| Task to carry out |
Reply with every entry, repeated exactly as given.

== Input for this task

Simulation summary

## RbTmO2 [R-3m]
r2SCAN results
remark: 4f moments left out
total magnetic moment per atom: 0.00 μB per atom

## KPrTe2 [R-3m, No. 166], Sb(Te)
the study of a defect (r2SCAN+rVV10, against HSE06's band edges, with one trapped carrier's self-interaction removed) results
defect formation energy E_f (EF at midgap, most favorable chemical potentials): 0.94 eV

## Cu2HfBr6 [C2/m, No. 12], (130) face
rev-vdW-DF2 results
surface energy per unit area: 0.14 J/m2

## CsCaAs [P4/nmm]
r2SCAN+rVV10 results
bulk modulus B: 24 GPa
elastic shear modulus: 12 GPa
E: 31 GPa

## K2SiP2 [Ibam], (100) surface
r2SCAN+rVV10 results
ionization potential (IP): 2.53 eV

## MgRh2Ge [I4/mmm]
r2SCAN results
V/N: 13.9 Å³ per atom

## Si: the Si(001) surface with 3 N and 2 O added, structure ee2a27
Our DFT code (PBEsol) results
energy relative to the starting structure: 1.05 eV

## Ta6CN2 [P-31m], (11-21) surface
r2SCAN results
surface energy per unit area: 2.73 J/m2

## NaSb(BO3)2 [R-3]
r2SCAN results
V/N: 10.7 Å³ per atom

## BaRu2B2 [Fddd], (110) surface
r2SCAN results
work function: 3.43 eV

## TlInCl6 [C2, No. 5], (001) face
band alignment in G0W0 (on r2SCAN's bands) results
E_vac − E_VBM at the G0W0 level: 9.72 eV
E_vac − E_CBM (G0W0, most stable face): 5.15 eV

## LaOS [Cmce, No. 64]
r2SCAN results
calculated density: 5.29 g cm⁻³
formation energy ΔEcp relative to the most competing phases: -2 meV/atom
energy of cohesion: 6.14 eV/atom

## tetragonal Mo2B [I4/mcm, No. 140]
PBE results
total magnetic moment per atom: 0.00 μB per atom

## BAs doped to 10^20.35 cm⁻³ with beryllium, grown at 900 °C in 10^−1 bar of hydrogen with the anion chemical potential a fraction 0.5 of the way from the anion-poor to the anion-rich limit, and subsequently annealed at 700 °C
VASP (PBEsol with hybrid band edges) results
remark: in holes, at the solubility limit
log10 of the doping limit in cm⁻³: 19.22

## ScSb2O4Cl [P4/mmm]
r2SCAN results
V/N: 14.7 Å³ per atom

## LaNi2Ga3 [P6/mmm]
r2SCAN results
ΔEf: -0.57 eV/atom

## InP: InP with 2 C and 2 O added, and 1 In and 1 P removed, in charge state −2, structure 5bdcf9
Our DFT code (PBEsol) results
energy relative to the starting structure: -3.12 eV

## GdCu [Cmcm, No. 63]
r2SCAN results
V/N: 22.0 Å³ per atom
expt.: GdCu (Pm-3m): volume 21.47 Å³/atom (diffraction)

## Tc2H [P-3m1, No. 164]
r2SCAN+rVV10 results
calculated density: 10.89 g cm⁻³
energy of cohesion: 5.32 eV/atom
total density of states (TDOS) at EF: 0.51 per eV per atom

## RuB [P63/mmc, No. 194]
PBE results
V/N: 10.2 Å³ per atom

## Cs2ZrB6O12 [R-3]
r2SCAN+rVV10 results
V/N: 13.3 Å³ per atom

## ZrCu2Si2 [I4/mmm, No. 139]
r2SCAN results
calculated density: 6.40 g cm⁻³
formation energy ΔEcp relative to the most competing phases: -24 meV/atom
energy of cohesion: 5.06 eV/atom
total density of states (TDOS) at EF: 0.20 per eV per atom

## Os on Ru(0001) at 100 Pa and 85 °C
RPBE results
lowest swap energy with the first subsurface layer: -0.13 eV
O + H activation energy Ea: 1.65 eV
OH + H activation energy (Ea): 0.75 eV

## Bi2Mg3Cl12 [P312]
HSE06 results
calculated electronic band gap: 4.60 eV

## LiLaGe [P-62m], (10-11) surface
PBE results
surface energy per unit area: 0.92 J/m2

## Hf2Ga3 [Fdd2, No. 43], (100) face
r2SCAN results
work function: 3.96 eV

## BaIn2O4 [P2/c, No. 13]
HSE06 results
calculated electronic band gap: 3.72 eV
expt.: BaIn2O4 (monoclinic, P21/c): band gap 2.8 eV (powder, diffuse reflectance)

## BeTiN2 [P-3m1]
r2SCAN+rVV10 results
calculated density: 3.62 g cm⁻³
energy of cohesion: 5.98 eV/atom

## Zr3Si5/Si interface with 2/3 ML Ga in plane 1 and a doping concentration of 3 × 10²⁰ cm⁻³
Our DFT code (PBE) results
ideal work of separation: 2.59 J/m2
depth of the Fermi level in the slab's own bands: 0.00 eV
log10 of ρc for the n-type contact: -9.24 Ω cm²
log10 of the p-type specific contact resistance: -8.73 Ω cm²

## SnS, doped with 10^18.1 cm⁻³ Na, grown at 350 °C with anion share 1 and 10^−4 bar of hydrogen, annealed at 350 °C
HSE (33% exact exchange) defect energies in mass action results
remark: hydrogen from H2 or its compound with the anion, whichever gives it the lower chemical potential; in holes, at the solubility limit
log10 of the doping limit in cm⁻³: 19.25

## ScRh4In4 [R-3m, No. 166]
r2SCAN results
calculated density: 9.42 g cm⁻³
formation energy ΔEcp relative to the most competing phases: 19 meV/atom
energy of cohesion: 4.59 eV/atom
total density of states (TDOS) at EF: 0.56 per eV per atom

## CdSO4 [I-4, No. 82]
r2SCAN results
calculated electronic band gap: 3.71 eV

====

| Completed exercise |
Simulation summary

## RbTmO2 [R-3m]
r2SCAN results
remark: 4f moments left out
total magnetic moment per atom: 0.00 μB per atom

## KPrTe2 [R-3m, No. 166], Sb(Te)
the study of a defect (r2SCAN+rVV10, against HSE06's band edges, with one trapped carrier's self-interaction removed) results
defect formation energy E_f (EF at midgap, most favorable chemical potentials): 0.94 eV

## Cu2HfBr6 [C2/m, No. 12], (130) face
rev-vdW-DF2 results
surface energy per unit area: 0.14 J/m2

## CsCaAs [P4/nmm]
r2SCAN+rVV10 results
bulk modulus B: 24 GPa
elastic shear modulus: 12 GPa
E: 31 GPa

## K2SiP2 [Ibam], (100) surface
r2SCAN+rVV10 results
ionization potential (IP): 2.53 eV

## MgRh2Ge [I4/mmm]
r2SCAN results
V/N: 13.9 Å³ per atom

## Si: the Si(001) surface with 3 N and 2 O added, structure ee2a27
Our DFT code (PBEsol) results
energy relative to the starting structure: 1.05 eV

## Ta6CN2 [P-31m], (11-21) surface
r2SCAN results
surface energy per unit area: 2.73 J/m2

## NaSb(BO3)2 [R-3]
r2SCAN results
V/N: 10.7 Å³ per atom

## BaRu2B2 [Fddd], (110) surface
r2SCAN results
work function: 3.43 eV

## TlInCl6 [C2, No. 5], (001) face
band alignment in G0W0 (on r2SCAN's bands) results
E_vac − E_VBM at the G0W0 level: 9.72 eV
E_vac − E_CBM (G0W0, most stable face): 5.15 eV

## LaOS [Cmce, No. 64]
r2SCAN results
calculated density: 5.29 g cm⁻³
formation energy ΔEcp relative to the most competing phases: -2 meV/atom
energy of cohesion: 6.14 eV/atom

## tetragonal Mo2B [I4/mcm, No. 140]
PBE results
total magnetic moment per atom: 0.00 μB per atom

## BAs doped to 10^20.35 cm⁻³ with beryllium, grown at 900 °C in 10^−1 bar of hydrogen with the anion chemical potential a fraction 0.5 of the way from the anion-poor to the anion-rich limit, and subsequently annealed at 700 °C
VASP (PBEsol with hybrid band edges) results
remark: in holes, at the solubility limit
log10 of the doping limit in cm⁻³: 19.22

## ScSb2O4Cl [P4/mmm]
r2SCAN results
V/N: 14.7 Å³ per atom

## LaNi2Ga3 [P6/mmm]
r2SCAN results
ΔEf: -0.57 eV/atom

## InP: InP with 2 C and 2 O added, and 1 In and 1 P removed, in charge state −2, structure 5bdcf9
Our DFT code (PBEsol) results
energy relative to the starting structure: -3.12 eV

## GdCu [Cmcm, No. 63]
r2SCAN results
V/N: 22.0 Å³ per atom
expt.: GdCu (Pm-3m): volume 21.47 Å³/atom (diffraction)

## Tc2H [P-3m1, No. 164]
r2SCAN+rVV10 results
calculated density: 10.89 g cm⁻³
energy of cohesion: 5.32 eV/atom
total density of states (TDOS) at EF: 0.51 per eV per atom

## RuB [P63/mmc, No. 194]
PBE results
V/N: 10.2 Å³ per atom

## Cs2ZrB6O12 [R-3]
r2SCAN+rVV10 results
V/N: 13.3 Å³ per atom

## ZrCu2Si2 [I4/mmm, No. 139]
r2SCAN results
calculated density: 6.40 g cm⁻³
formation energy ΔEcp relative to the most competing phases: -24 meV/atom
energy of cohesion: 5.06 eV/atom
total density of states (TDOS) at EF: 0.20 per eV per atom

## Os on Ru(0001) at 100 Pa and 85 °C
RPBE results
lowest swap energy with the first subsurface layer: -0.13 eV
O + H activation energy Ea: 1.65 eV
OH + H activation energy (Ea): 0.75 eV

## Bi2Mg3Cl12 [P312]
HSE06 results
calculated electronic band gap: 4.60 eV

## LiLaGe [P-62m], (10-11) surface
PBE results
surface energy per unit area: 0.92 J/m2

## Hf2Ga3 [Fdd2, No. 43], (100) face
r2SCAN results
work function: 3.96 eV

## BaIn2O4 [P2/c, No. 13]
HSE06 results
calculated electronic band gap: 3.72 eV
expt.: BaIn2O4 (monoclinic, P21/c): band gap 2.8 eV (powder, diffuse reflectance)

## BeTiN2 [P-3m1]
r2SCAN+rVV10 results
calculated density: 3.62 g cm⁻³
energy of cohesion: 5.98 eV/atom

## Zr3Si5/Si interface with 2/3 ML Ga in plane 1 and a doping concentration of 3 × 10²⁰ cm⁻³
Our DFT code (PBE) results
ideal work of separation: 2.59 J/m2
depth of the Fermi level in the slab's own bands: 0.00 eV
log10 of ρc for the n-type contact: -9.24 Ω cm²
log10 of the p-type specific contact resistance: -8.73 Ω cm²

## SnS, doped with 10^18.1 cm⁻³ Na, grown at 350 °C with anion share 1 and 10^−4 bar of hydrogen, annealed at 350 °C
HSE (33% exact exchange) defect energies in mass action results
remark: hydrogen from H2 or its compound with the anion, whichever gives it the lower chemical potential; in holes, at the solubility limit
log10 of the doping limit in cm⁻³: 19.25

## ScRh4In4 [R-3m, No. 166]
r2SCAN results
calculated density: 9.42 g cm⁻³
formation energy ΔEcp relative to the most competing phases: 19 meV/atom
energy of cohesion: 4.59 eV/atom
total density of states (TDOS) at EF: 0.56 per eV per atom

## CdSO4 [I-4, No. 82]
r2SCAN results
calculated electronic band gap: 3.71 eV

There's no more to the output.